Exercise directions ▸ List each of the four labels from "Empfangsort:" through "Land:" in the letter record for Donald Baker, together with the entry that follows it on the same line.
Document text: Begin
Letter from Donald Baker to his mother

SBakerDA19210428v20134-0001.jpg
SBakerDA19210428v20134-0002.jpg

Title

Letter from Donald Baker to his mother

Description

Apologizes for being gloomy in his last letter. Mentions that there had been talk of sending long standing prisoners to neutral countries but does not think much chance as many had been there for over 3 years. Comments that no mail had arrived from her and there must be some holdup but mail was arriving from other parts of world. Mentions snow and brewing raisons and drinking result but only once as raisons were too good a food source to use for this more than once.

Creator

Date

1943-11-28

Temporal Coverage

Language

Format

Handwritten prisoner of war letter form

Rights

This content is available under a CC BY-NC 4.0 International license (Creative Commons Attribution-NonCommercial 4.0). It has been published ‘as is’ and may contain inaccuracies or culturally inappropriate references that do not necessarily reflect the official policy or position of the University of Lincoln or the International Bomber Command Centre. For more information, visit https://creativecommons.org/licenses/by-nc/4.0/ and https://ibccdigitalarchive.lincoln.ac.uk/omeka/legal.

Identifier

SBakerDA19210428v20134

Transcription

[date stamp]
[inserted] Recd 15 Feby [/inserted]
[underlined] Kreigsgefangenenpost [/underlined]
[inserted] MIT LUFTPOST [underlined] AB KAIRO [/underlined] [inserted]
[five ink stamps]
[date stamp]
MRS. C. BAKER
CHARLTON
Empfangsort: INYAZURA
Strasse: SOUTHERN
Kreis: RHODESIA
Land: SOUTH AFRICA
Gebührenfrei!
Absender:
Vor- und Zuname: F/O DONALD ARTHUR BAKER
Gefangenennummer: 665
Lager Bezeichnung: M.-Stammlager Luft 3
[underlined] Deutschland (Germany) [/underlined]
[page break]
28.11.1943.
Document text: End
Supplied records: Begin
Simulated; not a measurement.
{"formula": "BiGaSe3", "space_group": "Ama2", "property": "Seebeck coefficient against doping and temperature", "of": {"carriers": "holes"}, "method": {"name": "Boltzmann equation at a constant relaxation time, on HSE06's bands with spin–orbit coupling, as our own script fitted them to its levels and r²SCAN's", "program": "The DFT code and BoltzTraP2 26.3.1", "known_error": "In our only tests with gaps over 1 eV in r²SCAN, on three oxides and TiCoSb, whose gaps reach 2.2 eV, it fell short of all 14 measured coefficients, typically by a third."}, "notes": ["BoltzTraP2 interpolated the bands from 237 k-points that symmetry leaves distinct, and misses further points near the edges by about 1 meV.", "Each mass is that of one parabolic band with as many holes and the same conductivity or Seebeck coefficient.", "The values without an axis are for grains of all orientations side by side.", "While one sign of carrier conducts, the coefficient depends on how the relaxation time changes with energy, and not on its length. The second set of values has scattering in proportion to the density of states, which in doped crystals missed measurements by more, nearly always falling short, and sometimes had the wrong sign.", "The highest power factor is sought among the dopings of 10¹⁷ to 10²¹ per cm³ that give the coefficient the carriers' own sign, and leave the Fermi level within 0.5 eV of the gap.", "Doping only moves the Fermi level in the static crystal's bands, which is crude at 10²¹ per cm³. Phonon drag and polarons are left out, and whether the crystal can be so doped or so heated isn't calculated.", "The remaining notes are on the crystal's structure and ground state.", "Without spin–orbit coupling, the gap in r²SCAN+rVV10 of a compound of Pb, Bi or Po can be far wider than the real one, as it is in PbTe and Bi₂Te₃.", "With spin–orbit coupling a gap in r²SCAN+rVV10 is usually too narrow, so it needn't be nearer the real one than the gap without."], "values": {"net_doping_per_cm3": [1e+18, 1e+19, 1e+20, 1e+21], "seebeck_coefficient_microvolt_per_K": {"300 K": [569, 375, 205, 75], "600 K": [688, 491, 297, 118], "900 K": [736, 538, 341, 151]}, "seebeck_coefficient_with_scattering_by_density_of_states_microvolt_per_K": {"300 K": [458, 264, 96, 52], "600 K": [594, 397, 211, 90], "900 K": [666, 473, 280, 121]}, "seebeck_coefficient_by_axis_microvolt_per_K": {"a": {"300 K": [570, 375, 206, 77], "600 K": [692, 494, 301, 124], "900 K": [742, 544, 347, 159]}, "b": {"300 K": [563, 368, 196, 57], "600 K": [668, 470, 276, 91], "900 K": [710, 514, 316, 126]}, "c": {"300 K": [577, 383, 220, 88], "600 K": [701, 503, 309, 120], "900 K": [736, 539, 341, 142]}}, "conductivity_over_relaxation_time_1e18_per_ohm_m_s": {"300 K": [0.026, 0.26, 2.4, 18], "600 K": [0.02, 0.2, 1.9, 16], "900 K": [0.017, 0.16, 1.6, 14]}, "conductivity_over_relaxation_time_by_axis_1e18_per_ohm_m_s": {"a": {"300 K": [0.051, 0.51, 4.7, 36], "600 K": [0.04, 0.4, 3.9, 33], "900 K": [0.034, 0.34, 3.3, 30]}, "b": {"300 K": [0.017, 0.16, 1.5, 9.9], "600 K": [0.011, 0.11, 1.1, 7.8], "900 K": [0.0085, 0.085, 0.82, 6.5]}, "c": {"300 K": [0.0096, 0.095, 0.89, 8.3], "600 K": [0.0081, 0.081, 0.8, 7.2], "900 K": [0.0071, 0.07, 0.7, 6.2]}}, "undoped_seebeck_coefficient_microvolt_per_K": {"900 K": -310}, "undoped_seebeck_coefficient_with_scattering_by_density_of_states_microvolt_per_K": {"900 K": -746}, "undoped_seebeck_coefficient_by_axis_microvolt_per_K": {"a": {"900 K": -34}, "b": {"900 K": -665}, "c": {"900 K": -313}}, "undoped_conductivity_over_relaxation_time_1e18_per_ohm_m_s": {"900 K": 0.00065}, "undoped_conductivity_over_relaxation_time_by_axis_1e18_per_ohm_m_s": {"a": {"900 K": 0.00095}, "b": {"900 K": 0.00074}, "c": {"900 K": 0.00027}}, "undoped_carriers_of_each_sign_per_cm3": {"900 K": 1.3e+16}, "fermi_level_below_the_valence_band_top_eV": {"300 K": [-0.1, -0.04, 0.03, 0.15], "600 K": [-0.27, -0.15, -0.03, 0.13], "900 K": [-0.47, -0.29, -0.11, 0.1]}, "conductivity_mass_in_electron_masses": {"300 K": [1.1, 1.1, 1.2, 1.6], "600 K": [1.4, 1.4, 1.5, 1.8], "900 K": [1.7, 1.7, 1.7, 2.0]}, "seebeck_mass_in_electron_masses": {"300 K": [1.8, 1.8, 2.2, 2.6], "600 K": [2.3, 2.3, 2.3, 2.2], "900 K": [2.2, 2.2, 2.2, 2.1]}, "highest_power_factor_over_relaxation_time_1e10_W_per_m_K2_s": {"300 K": 14, "600 K": 25, "900 K": 33}, "doping_at_that_power_factor_per_cm3": {"300 K": 4e+20, "600 K": 5e+20, "900 K": 7e+20}, "seebeck_coefficient_at_that_power_factor_microvolt_per_K": {"300 K": 126, "600 K": 170, "900 K": 179}, "gap_of_these_bands_eV": 1.48}, "structure": {"cell": {"a": 4.016, "b": 22.262, "c": 6.473}, "sites": [["Bi", "4b", 0.25, 0.162, 0], ["Ga", "4b", 0.25, 0.3841, 0.0516], ["Se", "4b", 0.25, 0.0681, 0.7096], ["Se", "4b", 0.25, 0.2865, 0.2119], ["Se", "4b", 0.25, 0.4114, 0.6987]], "relaxed_in": "r²SCAN+rVV10", "starting_structure": "a calculated one from the Alexandria database"}, "ground_state": {"method": "r²SCAN+rVV10", "program": "dft", "energy_above_hull_meV_per_atom": 35, "magnetic_order": "none"}, "notes_on_the_results": {"notes": ["The bands are r²SCAN's, corrected by a fit to HSE06's own levels at 36 k-points. Near the edges the fit misses a point that is left out of it by about 4 meV, on average.", "The bands have a gap of 1.48 eV, against a gap of 1.22 eV in r²SCAN with spin–orbit coupling.", "Within 0.3 eV of their top, the valence bands have maxima at a point near k = (0.17, 0, 0) (2 valleys, in one spin–orbit branch), at a point near k = (0.16, 0, 0) (2 valleys, in one spin–orbit branch, 0.07 eV lower), at the zone-boundary point k = (0, 1, 0) (one valley, 0.10 eV lower) and at a point near k = (0.12, 0.98, 0.25) (2 valleys, in one spin–orbit branch, 0.28 eV lower). Here k is in the reciprocal axes of the conventional cell. Valleys with a barrier of under 15 meV between them count as one. Where the coupling parts the spins, a valley that is named for a point may lie beside it.", "The undoped values hang on the gap, and the coefficient above all on the assumption that electrons and holes have the same relaxation time. At 900 K they hold only for a perfect crystal, since a real one's defects can outnumber so few carriers. At 300 and 600 K the gap is too wide for the sums to give them."]}, "run_times": {"this_property": ["r²SCAN single point, 2 runs (10 atoms): 14 s (36 k-points) and 51 s (144 k-points) on 4 vCPUs (Intel Xeon).", "r²SCAN single point with band energies, 2 runs (10 atoms, 36 k-points): 14 s (bands at 11 k-points) and 25 s (bands at 62 k-points) on 4 vCPUs.", "r²SCAN+SOC single point with band energies, 7 runs (10 atoms, 36 k-points): from 17 s (bands at 7 k-points) to 74 s (bands at 67 k-points) on 16 vCPUs (Intel Xeon), summing to 5.2 min.", "Gaussian-process model of a hybrid's correction to the bands, 3 runs: 2 s each on 4 vCPUs (AMD EPYC), summing to 6 s.", "HSE06+SOC single point with band energies, 2 runs (10 atoms, 12 k-points, light settings): 2.7 min (bands at 12 k-points) and 8.2 min (bands at 18 k-points) on 16 vCPUs (Intel Xeon).", "BoltzTraP2, band interpolation and Boltzmann transport (10 atoms, 22 bands, 237 irreducible k-points): 14 s on 4 vCPUs (AMD EPYC).", "BoltzTraP2, band interpolation and search for valleys (10 atoms, 22 bands, 237 irreducible k-points): 9 s on 4 vCPUs (AMD EPYC).", "Together these used 4.5 vCPU-hours."]}}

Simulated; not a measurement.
{"formula": "Fr2LiIr(CN)6", "space_group": "Fm-3m", "property": "relaxed structure and formation energy", "method": {"name": "r²SCAN", "program": "dft", "known_error": "On compounds other than oxides and halides in our tests, it missed measured formation enthalpies by 0.06 eV per atom and volumes by 1.6% on average."}, "notes": ["A learned potential took the relaxation's first steps, and DFT finished it. No distortion of lower symmetry was looked for, except any that an order of spins or orbitals brings, so the crystal may be unstable against one.", "The values with spin–orbit coupling rest on a further run, with no atom moved. All the others leave it out.", "The hull is built from a list of measured and predicted phases of these elements, in the same method. Most of those were relaxed by a learned potential and then loosely by DFT, which in a few left the potential's cell as it was.", "Our list of phases has no other structure of this formula, so none was compared.", "Nearly all the compounds of Fr from which the hull is built are copies of like elements' compounds, so a missing competing phase is likelier than usual.", "Francium has no stable isotope, so this crystal is radioactive.", "The gap in r²SCAN is typically 20 to 30% too narrow, by our tests.", "With spin–orbit coupling a gap in r²SCAN is usually too narrow, so it needn't be nearer the real one than the gap without."], "structure": {"cell": {"a": 10.749}, "sites": [["Fr", "8c", 0.25, 0.25, 0.25], ["Li", "4a", 0, 0, 0], ["Ir", "4b", 0.5, 0.5, 0.5], ["C", "24e", 0.3131, 0, 0], ["N", "24e", 0.205, 0, 0]], "relaxed_in": "r²SCAN", "before_relaxation": {"source": "a guess, made by putting other elements into another crystal's structure, with its cell estimated from like compounds, by learned potentials and a fit to DFT's volumes", "space_group": "Fm-3m", "cell": {"a": 10.947}, "sites": [["Fr", "8c", 0.25, 0.25, 0.25], ["Li", "4a", 0, 0, 0], ["Ir", "4b", 0.5, 0.5, 0.5], ["C", "24e", 0.3143, 0, 0], ["N", "24e", 0.2073, 0, 0]]}}, "values": {"formation_energy_eV_per_atom": -0.311, "energy_above_hull_meV_per_atom": 0, "band_gap_eV": 5.72, "gap_is_direct": false, "least_direct_gap_eV": 6.09, "density_g_per_cm3": 4.29, "volume_Å3_per_atom": 19.41, "magnetic_order": "none", "formation_energy_with_spin_orbit_eV_per_atom": -0.309, "band_gap_with_spin_orbit_eV": 5.52, "least_direct_gap_with_spin_orbit_eV": 5.84, "dimensions_of_bonding": 3, "is_polar": false, "nearest_neighbours_Å": {"C–N": 1.16, "Ir–C": 2.01, "Li–N": 2.2, "Fr–N": 3.83}, "neighbours": {"Fr": "12 N at 3.83 Å and 12 C at 3.86 Å", "Li": "6 N at 2.20 Å [LiN₆ octahedron]", "Ir": "6 C at 2.01 Å [IrC₆ octahedron]", "C": "1 N at 1.16 Å, 1 Ir at 2.01 Å (N–C–Ir 180°) and 4 Fr at 3.86 Å", "N": "1 C at 1.16 Å, 1 Li at 2.20 Å and 4 Fr at 3.83 Å"}, "lowest_mixture_of_other_formulas": [{"formula": "Fr2CN2", "space_group": "Immm", "share_of_atoms": 0.312, "formation_energy_eV_per_atom": -0.492, "structure_is_by_analogy": true}, {"formula": "C", "share_of_atoms": 0.281}, {"formula": "N2", "space_group": "Pa-3", "share_of_atoms": 0.188, "formation_energy_eV_per_atom": -0.016, "structure_is_from": "the Materials Project"}, {"formula": "Li2CN2", "space_group": "I4/mmm", "share_of_atoms": 0.156, "formation_energy_eV_per_atom": -0.765, "structure_is_from": "the Materials Project"}, {"formula": "Ir", "share_of_atoms": 0.062}], "energy_above_that_mixture_meV_per_atom": -35}, "notes_on_the_results": {"notes": ["The formation energy is relative to bcc Fr (a calculated form, as the solid has never been made), bcc Li, fcc Ir, graphite and N₂ molecules.", "The relaxed crystal is itself among the listed phases, one built by analogy with a form of Cs₂LiIrC₆N₆.", "No moments survive from a start with parallel spins.", "The band gap is indirect, from X to Γ. The least direct gap lies at a point near k = (0.67, 0, 0). Here k is in the reciprocal axes of the conventional cell."]}, "run_times": {"relaxation_and_ground_state": ["The learned potential PET-MAD, first guess at the structure, which DFT may not use (16 atoms): 11 s on 4 vCPUs (AMD EPYC).", "r²SCAN single point, 3 runs (16 atoms): from 8 s (3×3×3 k-mesh) to 25 s (3×3×3 k-mesh, spin-polarised) on 4 vCPUs (Intel Xeon), summing to 46 s.", "r²SCAN relaxation (16 atoms, 3×3×3 k-mesh, 4 steps): 44 s on 4 vCPUs (Intel Xeon).", "r²SCAN single point with band energies, 2 runs (16 atoms, 3×3×3 k-mesh): 15 s (bands at 14 k-points) and 19 s (bands at 21 k-points) on 4 vCPUs (Intel Xeon).", "r²SCAN+SOC single point with band energies, 2 runs (16 atoms, 3×3×3 k-mesh): 40 s (bands at 9 k-points) and 1.7 min (with a search for the band edges over many further k-points) on 16 vCPUs (Intel Xeon).", "Together these used 47 vCPU-minutes."]}}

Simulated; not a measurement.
{"formula": "Ba2CdB6O12", "space_group": "R-3", "property": "Seebeck coefficient against doping and temperature", "of": {"carriers": "holes"}, "method": {"name": "Boltzmann equation at a constant relaxation time, on HSE06's bands with spin–orbit coupling, as our own script fitted them to its levels and r²SCAN's", "program": "The DFT code and BoltzTraP2 26.3.1", "known_error": "In our only tests with gaps over 1 eV in r²SCAN, on three oxides and TiCoSb, whose gaps reach 2.2 eV, it fell short of all 14 measured coefficients, typically by a third."}, "notes": ["BoltzTraP2 interpolated the bands from 157 k-points that symmetry leaves distinct, and misses further points near the edges by about 2 meV.", "Each mass is that of one parabolic band with as many holes and the same conductivity or Seebeck coefficient.", "The values without an axis are for grains of all orientations side by side.", "While one sign of carrier conducts, the coefficient depends on how the relaxation time changes with energy, and not on its length. The second set of values has scattering in proportion to the density of states, which in doped crystals missed measurements by more, nearly always falling short, and sometimes had the wrong sign.", "Doping only moves the Fermi level in the static crystal's bands, which is crude at 10²¹ per cm³. Phonon drag and polarons are left out, and whether the crystal can be so doped or so heated isn't calculated.", "The remaining notes are on the crystal's structure and ground state.", "The gap in r²SCAN is typically 20 to 30% too narrow, by our tests."], "caution": "Some of these results are doubtful; see the notes after them.", "values": {"net_doping_per_cm3": [1e+18, 1e+19, 1e+20, 1e+21], "seebeck_coefficient_microvolt_per_K": {"300 K": [725, 527, 329, 134], "600 K": [776, 578, 379, 180], "900 K": [805, 607, 408, 209]}, "seebeck_coefficient_with_scattering_by_density_of_states_microvolt_per_K": {"300 K": [698, 500, 304, 127], "600 K": [778, 580, 382, 190], "900 K": [810, 612, 413, 215]}, "seebeck_coefficient_by_axis_microvolt_per_K": {"a": {"300 K": [728, 530, 332, 137], "600 K": [780, 582, 383, 184], "900 K": [808, 610, 411, 212]}, "c": {"300 K": [708, 510, 312, 112], "600 K": [751, 552, 353, 151], "900 K": [782, 583, 385, 186]}}, "conductivity_over_relaxation_time_1e18_per_ohm_m_s": {"300 K": [0.0091, 0.09, 0.9, 8.0], "600 K": [0.007, 0.07, 0.69, 6.4], "900 K": [0.0059, 0.059, 0.59, 5.5]}, "conductivity_over_relaxation_time_by_axis_1e18_per_ohm_m_s": {"a": {"300 K": [0.012, 0.12, 1.1, 10], "600 K": [0.0092, 0.092, 0.91, 8.5], "900 K": [0.0078, 0.078, 0.78, 7.4]}, "c": {"300 K": [0.0041, 0.041, 0.4, 3.3], "600 K": [0.0027, 0.027, 0.26, 2.3], "900 K": [0.002, 0.02, 0.2, 1.7]}}, "fermi_level_below_the_valence_band_top_eV": {"300 K": [-0.16, -0.1, -0.04, 0.03], "600 K": [-0.37, -0.25, -0.13, 0.0], "900 K": [-0.6, -0.42, -0.24, -0.04]}, "conductivity_mass_in_electron_masses": {"300 K": [3.1, 3.1, 3.1, 3.5], "600 K": [4.0, 4.0, 4.1, 4.4], "900 K": [4.8, 4.8, 4.8, 5.1]}, "seebeck_mass_in_electron_masses": {"300 K": [6.0, 6.0, 5.9, 5.2], "600 K": [4.5, 4.5, 4.4, 4.0], "900 K": [3.7, 3.7, 3.7, 3.5]}, "highest_power_factor_over_relaxation_time_1e10_W_per_m_K2_s": {"300 K": 16, "600 K": 21, "900 K": 24}, "doping_at_that_power_factor_per_cm3": {"300 K": 6e+20, "600 K": 9e+20, "900 K": 1e+21}, "seebeck_coefficient_at_that_power_factor_microvolt_per_K": {"300 K": 182, "600 K": 190, "900 K": 209}, "gap_of_these_bands_eV": 6.25}, "structure": {"cell": {"a": 7.161, "c": 17.268}, "sites": [["Ba", "6c", 0, 0, 0.2092], ["Cd", "3a", 0, 0, 0], ["B", "18f", 0.0478, 0.2187, 0.5861], ["O", "18f", 0.0008, 0.2488, 0.9141], ["O", "18f", 0.0455, 0.211, 0.4119]], "relaxed_in": "r²SCAN", "starting_structure": "a calculated one from the Materials Project"}, "ground_state": {"method": "r²SCAN", "program": "dft", "energy_above_hull_meV_per_atom": 0, "magnetic_order": "none"}, "notes_on_the_results": {"notes": ["The bands are r²SCAN's, corrected by a fit to HSE06's own levels at 34 k-points. Near the edges the fit misses a point that is left out of it by about 3 meV, on average.", "The bands have a gap of 6.25 eV, against a gap of 5.14 eV in r²SCAN with spin–orbit coupling.", "Within 0.3 eV of their top, the valence bands have maxima at the zone-boundary point k = (0, 0.5, 1) (3 valleys) and at a point near k = (0.61, −0.37, 0.28) (2 valleys, 0.20 eV lower). Here k is in the reciprocal axes of the conventional cell. Valleys with a barrier of under 15 meV between them count as one.", "The highest power factor is sought among the dopings of 10¹⁷ to 10²¹ per cm³ that give the coefficient the carriers' own sign, and leave the Fermi level within 0.5 eV of the gap. At 900 K it is still rising at one of those limits."]}, "run_times": {"this_property": ["r²SCAN+SOC single point with band energies, 6 runs (21 atoms, 50 k-points): from 9 s (bands at 4 k-points) to 33 s (bands at 69 k-points) on 16 vCPUs (AMD EPYC), summing to 1.9 min.", "Gaussian-process model of a hybrid's correction to the bands, 3 runs: 1 to 2 s each on 4 vCPUs (AMD EPYC), summing to 5 s.", "HSE06+SOC single point with band energies, 2 runs (21 atoms, 16 k-points, light settings): 2.2 min (bands at 12 k-points) and 2.7 min (bands at 18 k-points) on 16 vCPUs (AMD EPYC).", "BoltzTraP2, band interpolation and Boltzmann transport (21 atoms, 11 bands, 157 irreducible k-points): 7 s on 4 vCPUs (AMD EPYC).", "BoltzTraP2, band interpolation and search for valleys (21 atoms, 11 bands, 157 irreducible k-points): 2 s on 4 vCPUs (AMD EPYC).", "Together these used 1.8 vCPU-hours."]}}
Supplied records: End
Response box ▸
Empfangsort: INYAZURA
Strasse: SOUTHERN
Kreis: RHODESIA
Land: SOUTH AFRICA